The occupation of East Jerusalem by Israel has never been recognized by the international community which insists that it is an international city. Palestinians claim Jerusalem as the capital of the Palestinian state they hope to establish some day. Even the fragile peace between Israel and the Arabs hinges on the fact that the disputed nature of the city would be recognized and the Palestinian people would get their share of the city in due course. 
 
In July 1980, Israel passed a law declaring Jerusalem as the capital of Israel – something condemned by the United Nations Security Council which declared it as ‘annexation of East Jerusalem and violation of International Law.’  Yet the Israelis continued building their settlements and kibbutz on the Eastern side effectively relegating the 2,40,000 Palestinians there to a minority. They have been squeezed into ghettos, subjected to checks and questioning, and barricaded by walls and barriers.

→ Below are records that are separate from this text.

We ran DFT-PBEsol on MoN [#194] (-4.5% uniaxial strain along [0001]) and found that its density of states within about 0.2 eV of the Fermi level is 0.398 states/eV per atom.
We ran DFT (r2SCAN) on Sn8AgCo [#21] and found that its density of states within about 0.2 eV of the Fermi level is 0.370 states/eV per atom.
When In2NAs [#160] is calculated with DFT (r2SCAN), the density of states within about 0.2 eV of the Fermi level is 0.174 states/eV per atom and the mean Fermi velocity is 3.701 10⁵ m/s.
When MoNb2TiN4 [#156] (-0.5% biaxial strain in the (11-20) plane) is calculated with DFT-PBEsol, the density of states within about 0.2 eV of the Fermi level is 0.382 states/eV per atom, the energy relative to the unstrained cell is 1.042 meV/atom and the mean in-plane stress, positive in tension is -3.327 GPa.
We ran DFT-PBEsol on NaAgSc2Te2Se2 [P4/mmm] and found that its density of states within about 0.2 eV of the Fermi level is 0.263 states/eV per atom.
When VSi [Cmmm] is calculated with DFT (r2SCAN), the density of states within about 0.2 eV of the Fermi level is 0.641 states/eV per atom and the mean Fermi velocity is 4.952 10⁵ m/s.
We ran DFT-PBE on TiLaSi2 [#31] (+0.5% biaxial strain in the (001) plane) and found that its density of states within about 0.2 eV of the Fermi level is 0.704 states/eV per atom, its energy relative to the unstrained cell is 0.591 meV/atom and its mean in-plane stress, positive in tension is 1.018 GPa.
When MnTiCa2O6 [#123] is calculated with DFT (LDA) (remark: not the ground state; doubtful), the density of states within about 0.2 eV of the Fermi level is 0.114 states/eV per atom and the spin polarisation near the Fermi level is 95.13 %.
We ran DFT-PBE on Ge8SiC [Imm2] (+2.25% shear strain between [100] and [010]) and found that its density of states within about 0.2 eV of the Fermi level is 0.107 states/eV per atom, its energy relative to the unstrained cell is 1.288 meV/atom and its shear stress is 0.872 GPa.
We ran DFT-PBEsol on Sn4Pt [#68] (+1% biaxial strain in the (001) plane) and found that its density of states within about 0.2 eV of the Fermi level is 0.341 states/eV per atom and its mean in-plane stress, positive in tension is 1.238 GPa.
When ZrMoCSi [R3m] is calculated with DFT (LDA), the density of states within about 0.2 eV of the Fermi level is 0.367 states/eV per atom and the mean Fermi velocity is 2.877 10⁵ m/s.
We ran RPBE on C11b AlCr2 (+2% uniaxial strain along [110]) and found that its density of states within about 0.2 eV of the Fermi level is 0.899 states/eV per atom, its mean Fermi velocity is 2.569 10⁵ m/s, its energy relative to the unstrained cell is 4.224 meV/atom and its uniaxial stress, positive in tension is 5.447 GPa.
When MnFePt2 [Pmmm] is calculated with PW91 (remark: not the ground state), the density of states within about 0.2 eV of the Fermi level is 0.742 states/eV per atom, the mean Fermi velocity is 3.864 10⁵ m/s, the spin polarisation near the Fermi level is -47.71 % and the largest spin moment on one atom is 3.868 μB.
We ran DFT (r2SCAN) on alpha-Sn [Fd-3m] (+0.75% biaxial strain in the (001) plane) and found that its density of states within about 0.2 eV of the Fermi level is 0.034 states/eV per atom, its energy relative to the unstrained cell is 0.833 meV/atom and its mean in-plane stress, positive in tension is 0.492 GPa.
When Ti3Hf2N5 [#166] (+1.6% uniaxial strain along [0001]) is calculated with DFT-PBE, the density of states within about 0.2 eV of the Fermi level is 0.379 states/eV per atom.
When PdTaGe [#129] is calculated with DFT-PBEsol, the density of states within about 0.2 eV of the Fermi level is 0.639 states/eV per atom.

DFT results

Compound	Symmetry	Functional	Result
tetragonal LaGa6Al	P4/mmm	r²SCAN	G 21.9 GPa; Young modulus 59.5 GPa; lateral contraction ratio ν 0.36; ρ 6.07 g cm⁻³; bulk modulus of elasticity 70.9 GPa; universal anisotropy factor AU 12
tetragonal NbAl	P4/mmm	r²SCAN	imaginary part of the interband dielectric function at 3 eV 16; imaginary part of the interband dielectric function at 5 eV 7.7
monoclinic Y6C3Te2	C2/m	r²SCAN	centre of gravity of the occupied Te 5p states with respect to the Fermi energy -3.70 eV
Na2RaCoV2O8	P-3	r²SCAN+U	VBM offset between the two spin channels 0.53 eV; opposite-spin CBM relative to the overall CBM 0.43 eV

compound, symmetry, method, result
C3 N3 Sn2 Zr8, P-3m1, r2SCAN meta-GGA, bulk modulus B_0 181 GPa
Br6 Cl1 S1 Ti3, P3m1, r2SCAN+U+rVV10, DOS effective mass m_d* of the conduction band 6.9 mₑ; N_C (300 K) 4.6e+20 cm⁻³; spacing of the two lowest conduction bands in the spin channel of the CBM 0.09 eV; effective hole mass 17 mₑ; hole DOS effective mass 14 mₑ; effective DOS N_v (T = 300 K) 1.4e+21 cm⁻³
Ag1 Al4 La1, C2/m, r2SCAN meta-GGA, average Bader volume per La atom 23.8 Å^3; average Bader volume per Ag atom 28.1 Å^3; average Bader volume per Al atom 17.7 Å^3
Ra2ThO4, Pbam, HSE06 hybrid DFT, theoretical E_gap 4.1 eV
Al3 Ga2 O8, C2/m, r2SCAN meta-GGA, average Bader volume per Ga atom 8.4 Å^3; average Bader volume per Al atom 3.1 Å^3; average Bader volume per O atom 12.5 Å^3
Bi2 H1 Li1 Sr3, Pnma, r2SCAN+rVV10, main component V_zz of the EFG tensor at Li 0.096 ×10²¹ V/m²; quadrupole asymmetry parameter for lithium 0.43; unsigned quadrupole coupling constant (QCC) of Li 0.093 MHz; Li NQR frequency ν_NQR (highest line) 0.048 MHz; main component V_zz of the EFG tensor at H -0.031 ×10²¹ V/m²; quadrupole asymmetry parameter for hydrogen 0.19
Ba3 In1 P3, Pnma, r2SCAN+rVV10 shifted to the HSE06 gap, refractive index at 589 nm for light polarized along a 3.48; refractive index along the b axis at 589 nm 3.29; refractive index along the c axis at 589 nm 3.48
BaMg10Au2, Fmmm, r2SCAN meta-GGA, ρλ along the worst axis 22.5 ×10⁻¹⁶ Ω m²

Computed values

## Y8NiSn2 [C2/m]
r2SCAN meta-GGA results
magnetization M: 0.00 μB per atom

## monoclinic Li₃RhNp₂Se₆ [C2/m, monoclinic]
r2SCAN meta-GGA results
magnetization M: 0.67 μB per atom

## orthorhombic YFe [Cmcm, orthorhombic]
r2SCAN meta-GGA results
magnetization M: 0.00 μB per atom

## monoclinic Cu₂(SeO₃)₂·H₂O [P2₁/c, monoclinic]
r2SCAN+U results
magnetization M: 0.00 μB per atom

## monoclinic Ni₇Cu₃ [C2/m, monoclinic]
r2SCAN meta-GGA results
magnetization M: 0.40 μB per atom
expt.: Cu0.3Ni0.7 (alloy): saturation moment per atom 0.17 μB (150 K, 23.4 nm thick film, at 4.5 kOe, polarized neutron reflectometry)

## Y2MgNi4Ga3 [P-4m2]
r2SCAN meta-GGA results
magnetization M: 0.00 μB per atom

## rhombohedral Cr₆C₃N [R3, rhombohedral]
r2SCAN meta-GGA results
magnetization M: 0.30 μB per atom

## Ba3CdU2S9 [P-3m1]
r2SCAN+rVV10 results
magnetization M: 0.00 μB per atom

## La6SnGe2 [Immm]
r2SCAN meta-GGA results
magnetization M: 0.26 μB per atom

## monoclinic MoBr₃Cl [C2/m, monoclinic]
r2SCAN+U+rVV10 results
magnetization M: 0.40 μB per atom

## ZrCrZn11 [C2/m]
r2SCAN meta-GGA results
magnetization M: 0.00 μB per atom

## tetragonal W₂CoRh [P4/mmm, tetragonal]
r2SCAN meta-GGA results
magnetization M: 0.00 μB per atom

## orthorhombic Mg₂Co₂Ga [Immm, orthorhombic]
r2SCAN meta-GGA results
magnetization M: 0.00 μB per atom

## tetragonal Tl₂Ba₄Cu₂HgO₁₀ [I4/mmm, tetragonal]
r2SCAN+U results
magnetization M: 0.00 μB per atom

## rhombohedral Ba₃MgRhO₆ [R3̄c, rhombohedral]
r2SCAN meta-GGA results
magnetization M: 0.09 μB per atom

## rhombohedral Sc₃Ni₈Au [R3m, rhombohedral]
r2SCAN meta-GGA results
magnetization M: 0.06 μB per atom

## tetragonal Fe₃RhIr₁₂ [P4/mmm, tetragonal]
r2SCAN meta-GGA results
magnetization M: 0.00 μB per atom

## hexagonal CaZr₂Zn₆ [P6/mmm, hexagonal]
r2SCAN meta-GGA results
magnetization M: 0.00 μB per atom

## tetragonal Cs₂NiF₅ [P4/mmm, tetragonal]
r2SCAN+U results
magnetization M: 0.00 μB per atom

## triclinic K₂LiNp₃S₈ [P1, triclinic]
r2SCAN+rVV10 results
magnetization M: 0.57 μB per atom

## trigonal EuGeSbO₆ [P312, trigonal]
r2SCAN meta-GGA results
magnetization M: 0.67 μB per atom

## triclinic C₁₀H₁₆Br₂N₂Ni [P1̄, triclinic]
r2SCAN+rVV10 results
magnetization M: 0.00 μB per atom

## monoclinic TlPu₂F₈ [C2/m, monoclinic]
r2SCAN meta-GGA results
magnetization M: 0.82 μB per atom

## monoclinic Na₂Cu₂PaSe₄ [C2/m, monoclinic]
r2SCAN meta-GGA results
magnetization M: 0.00 μB per atom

At the DD-PBE0 level, LiNbO3-type TaLiO$_{3}$ (-3% uniaxial strain along [0001]) shows a calculated energy gap of 5.84 eV. In the lab, unstrained TaLiO3 (R3c) shows a band gap of 4.6 eV.
According to hybrid DFT (HSE06), Heusler Pd$_{2}$LiSi has a calculated energy gap of 0.00 eV.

Computed values

sX-LDA predicts that 1T-TaS2 has a DOS near EF (about ±0.2 eV) of 0.405 states/eV per atom and a ⟨vF⟩ of 6.400 10⁵ m/s.

DFT (PBEsol) predicts that WVSiGe3 [Amm2] (remark: without LO-TO splitting) has a highest-frequency Γ mode without LO–TO splitting of 324 cm⁻¹.

HSE06 hybrid DFT predicts that Mn2OSe [I-42d] (remark: not the ground state) has a softest optical mode frequency at q = 0 (negative if unstable) of 75.61 cm⁻¹.

PET-MAD-S 1.6 (machine-learned potential) predicts that CaCd2Zn2Te5 (calcium cadmium zinc telluride) [R3m] (uniaxial [0001] strain of +0.75%) has a volume per atom of 34 A^3/atom.

DFT (PBEsol) predicts that CuHg2AlS4 (copper mercury aluminum sulfide) [I-4] has an isotropic shear modulus μ (Hill approximation) of 23.90 GPa, a Young's modulus (Voigt–Reuss–Hill average) of 64.66 GPa, an elastic constant C11 of 94.12 GPa, an elastic constant C12 of 64.82 GPa and an elastic constant C13 of 63.38 GPa.

r2SCAN+D3(BJ) gives cubic Ca2Si (uniaxial [001] strain of +3%) a computed band gap of 0.7 eV. Experimentally, unstrained Ca2Si (Pnma) has a band gap of 0.9 eV (298 K).

DFT (PBEsol) gives rutile-type RuO2 (applied [100]–[001] shear of +2.25%) a room-temperature resistivity of 39 micro-ohm cm. In the lab, unstrained RuO2 (P42/mnm) shows a resistivity of 40 μΩ cm (298 K).

r2SCAN meta-GGA gives SrSnS3 (strontium tin sulfide) [R-3c] a mh* (harmonic average over directions) of 0.572 mₑ.

DFT (PBEsol) gives ordered KLiSe0.25S0.75 [I4mm] an E_f of -1.2 eV atom⁻¹.

MACE-MPA-0 (machine-learned potential) predicts that Nb8Cu2AlIn [P422] has an isotropic shear modulus μ (Hill approximation) of 33.69 GPa, a Young's modulus (Voigt–Reuss–Hill average) of 94.42 GPa, a maximum zone-centre phonon frequency ω_max of the modelled cell of 323.0 cm⁻¹, a formation energy referenced to the I422 phases of Nb4CuIn and Nb4CuAl of -8.814 meV per atom, a Hill-averaged Poisson ratio of 0.401 and a longitudinal wave speed cL in a polycrystal of 5.053 km s⁻¹.

r2SCAN meta-GGA gives ordered Cd0.2Zn0.8S0.4Te0.6 [R3m] an E_f of -0.7 eV atom⁻¹.

r2SCAN meta-GGA predicts that RaAuSF [P4/nmm] (remark: without LO-TO splitting) has a highest-frequency Γ mode without LO–TO splitting of 271 cm⁻¹.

DFT results

4H-SiC, iron on the carbon site (FeC), 4H structure, C(k) site, net charge +2, spin 2S = 2, Fe off-center after relaxation, free-carrier scattering omitted, 1E20 defects/cc
functional: HSE06 (partly with r²SCAN force constants) + T-matrix and Boltzmann transport
remark: the same calculation in r2SCAN missed its lab check on dopants that give free carriers; the defect's scattering is probably a little low; leaves out scattering by the defect's spin or reorientation; may not be converged in the phonon mesh; from a small supercell, whose images affect the defect strongly
phonon thermal conductivity normal to the c-axis at room temperature: 170 W/(m K)
lattice thermal conductivity along the c axis at room temperature: 153 W/(m K)

alpha-Al$_{2}$O$_{3}$, lanthanum on the aluminum site (LaAl), charge state 0, optimized geometry with off-center La, 1E20 defects/cc, directional average
functional: r²SCAN + T-matrix and Boltzmann transport
remark: this method missed its lab check; may not be converged in the phonon mesh
κ$_{lat}$ at room temperature with the defects modeled as pure mass disorder: 29.3 W/(m K)
κ$_{L}$ (300 K, defect IFC perturbation only): 32.3 W/(m K)

cubic C (space group No. 227), substitutional iodine atom (IC), N$_{defect}$ = 1e20 cm^-3, charge state +1, free-carrier scattering omitted
functional: HSE06 (partly with r²SCAN force constants) + T-matrix and Boltzmann transport
remark: the same calculation in r2SCAN missed its lab check on dopants that give free carriers; from a small supercell, whose images affect the defect strongly; the force constants are rough
κ$_{lat}$ at room temperature with boundary scattering (L = 20 nm): 58.2 W/(m K)
κ$_{lat}$ at room temperature with boundary scattering (L = 100 nm): 138 W/(m K)
κ$_{lat}$ at room temperature with boundary scattering (L = 1000 nm): 219 W/(m K)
Simulation summary

Q: What does r2SCAN meta-GGA give for Sc3Rh7As4 (C2/m)?
A: The formation energy is -0.93 eV per atom.

Task: estimate the r2SCAN meta-GGA result for trigonal BeZnS₂ (P3m1).
Answer: formation energy -1.05 eV per atom

Q: What does r2SCAN meta-GGA give for rhombohedral AgPdRh₂Ba₆ (R3)?
A: The formation energy is -0.24 eV per atom.

Q: What does r²SCAN+rVV10 give for monoclinic C₁₀H₁₄O₃S₂ (P2₁)?
A: The formation energy is -0.21 eV per atom.

Task: estimate the r2SCAN meta-GGA result for Mg2Zn4Ga3 (P-1).
Answer: formation energy -0.05 eV per atom

Task: estimate the r2SCAN meta-GGA result for tetragonal Mg₂SrH₆ (P4/mmm).
Answer: formation energy -0.41 eV per atom

Task: estimate the r²SCAN+rVV10 result for monoclinic C₁₁H₁₅Cl₂N₂O₃Re (P2₁).
Answer: formation energy -0.35 eV per atom

Q: What does r²SCAN+U give for rhombohedral SnMn₁₅O₂₄ (R3̄)?
A: The formation energy is -2.01 eV per atom.

Q: What does r2SCAN meta-GGA give for Y6Mg23Si (Fm-3m)?
A: The formation energy is -0.15 eV per atom.

Task: estimate the r2SCAN meta-GGA result for rhombohedral PuNa₆O₆ (R3̄).
Answer: formation energy -2.06 eV per atom

Q: What does r²SCAN+rVV10 give for RbHgAuSe2 (P2/c)?
A: The formation energy is -0.59 eV per atom.

Q: What does r2SCAN meta-GGA give for YHf2Cu4Si4 (Immm)?
A: The formation energy is -0.58 eV per atom.

Q: What does r²SCAN+U give for monoclinic VAlCa₂O₅ (Cm)?
A: The formation energy is -3.16 eV per atom.

Q: What does r²SCAN+rVV10 give for orthorhombic AuLaBaTeSe₂ (Cmcm)?
A: The formation energy is -1.69 eV per atom.

Q: What does r²SCAN+rVV10 give for OsBr4 (Pbca)?
A: The formation energy is -0.19 eV per atom.

Task: estimate the r2SCAN meta-GGA result for monoclinic SnY₆S₅ (C2/m).
Answer: formation energy -2.01 eV per atom

Task: estimate the r2SCAN meta-GGA result for rhombohedral ZnPd₂Ba (R3̄m).
Answer: formation energy -0.60 eV per atom

Task: estimate the r2SCAN meta-GGA result for tetragonal In₅NiSc (P4/mmm).
Answer: formation energy -0.31 eV per atom

Q: What does r2SCAN meta-GGA give for monoclinic Nd₂Te₄O₁₁ (C2/c)?
A: The formation energy is -1.96 eV per atom.

Task: estimate the r2SCAN meta-GGA result for trigonal HfCaTeO₆ (P3̄1c).
Answer: formation energy -2.55 eV per atom

Task: estimate the r2SCAN meta-GGA result for trigonal Rh₂La₃ (P3̄m1).
Answer: formation energy -0.66 eV per atom

Q: What does r2SCAN meta-GGA give for tetragonal Au₃Ni₄ (I4/mmm)?
A: The formation energy is 0.10 eV per atom.

Q: What does r2SCAN meta-GGA give for SrYb2O4 (Pnma)?
A: The formation energy is -3.35 eV per atom.

Task: estimate the r2SCAN meta-GGA result for orthorhombic AgRh₂Y₆ (Immm).
Answer: formation energy -0.50 eV per atom

Q: What does r²SCAN+rVV10 give for rhombohedral NpIn₂KCl₆ (R3)?
A: The formation energy is -1.81 eV per atom.

Task: estimate the r2SCAN meta-GGA result for tetragonal FeMo₄Nb₅ (P4/mmm).
Answer: formation energy -0.08 eV per atom

Task: estimate the r2SCAN meta-GGA result for La5Pt2Si2 (Cmce).
Answer: formation energy -0.92 eV per atom

Task: estimate the r²SCAN+rVV10 result for orthorhombic AuLaSrTe₂S (Cmcm).
Answer: formation energy -1.57 eV per atom

Task: estimate the r²SCAN+U result for CaMnAl4SiO3(PO4)3(OH)5 (C2/m).
Answer: formation energy -2.64 eV per atom

Task: estimate the r²SCAN+rVV10 result for monoclinic YDyRb₂Te₄ (P2/m).
Answer: formation energy -1.66 eV per atom

Task: estimate the r2SCAN meta-GGA result for hexagonal HfRb₂Ge₃O₉ (P6₃/m).
Answer: formation energy -2.33 eV per atom

Task: estimate the r2SCAN meta-GGA result for monoclinic Rh₂Y₆N (P2₁/c).
Answer: formation energy -0.86 eV per atom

DFT-r2SCAN run on tetragonal Ni2AlSi3 (P-4m2, #115) finished: calculated electronic band gap = 0.00 eV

First-principles data

The F_Cu-H_i pair in Cu (Fm-3m, No. 225) (pair at 2.09 Å in a cell of 108 lattice sites, no bridging host atoms, 3 Cu in the first shell of H) was studied in RPBE on rescaled r2SCAN geometries (remark: not checked against measurements), where its binding energy (positive for attraction) equals 0.070 eV.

Israel has de facto occupied all of Jerusalem and even calls it its Capital, but it is not recognized by any other nation so far. 
 
Today 80 nations have their embassies in Tel Aviv, none in Jerusalem (though in 1980s Netherlands, Costa Rica and El Salvador did before moving them to Tel Aviv following world condemnation). In 1989, the USA was given a 99 year lease on a large plot of prime land to develop its embassy at the princely cost of $1 per year. However, the plot was not developed. In 1995 US Congress passed a law (under the influence of a strong Jewish lobby) for the embassy to move from Tel Aviv to Jerusalem. But every President since then – Clinton, Bush and Obama have signed Presidential waivers circumventing the embassy move on grounds of security.
 
Likely Repercussions
 
So, what will happen now? All Trump has to do is not sign the Presidential waiver which is due in Feb 18 and the US embassy will be required to move to Jerusalem. That will set off a new stage of unrest in the Middle East. The Palestinian President Mahmoud Abbas has already termed the proposed move as “a violation of International Law and a huge setback to peace hopes”. The Palestinians have also stated that no US peace plan will be acceptable “since the US is no longer an honest mediator.” That will be a personal affront to Trump who has set his eyes on a Middle East peace deal to be brokered by his son-in-law Jared Kushner, which he claims will be ‘The deal of the Century”.  
 
Shifting of the embassy may just see a recurrence of street violence in Palestinian territories and across the Arab world. Just hours after President Trump’s announcement the powerful Shia cleric Muqtada-al-Sadr said that the move represents “an open declaration of war against Islam” and demanded the closure of Israeli and US embassies in Islamic nations. The proposal thus threatens to widen the Western world versus Islam schism and perhaps precipitate another intifada in the occupied territories. 
 
The proposed move could thus be a self-goal by the US. Its loss of face in the UN General Assembly means that other nations may not be so forthcoming in supporting US sponsored resolutions, like sanctions against North Korea, or the revoking of the US-Iran Nuclear deal. Iran may emerge as the major beneficiary in this. It can use the growing anger against the US and emerge as the Champion of the Islamic world. Russia too can emerge as a major player in the Middle East, especially after its involvement in Syria. With the US losing its sheen as ‘a honest broker’, it may take on the role, only then the pendulum will swing the other way.
 
Let us hope that good sense will prevail and the proposed move of the Embassy to Jerusalem does not come about. The US can adopt a face-saving measure like having the US Ambassador in Tel Aviv operate from its consulate in Jerusalem, but should it go ahead with constructing an embassy (in the same plot of land so helpfully provided by Israel) it may just trigger off another wave of unrest in the Middle East. The sheer symbolism of this step will put paid to any fair and just settlement, and may spark of another spiral of violence in this volatile and conflict-prone region.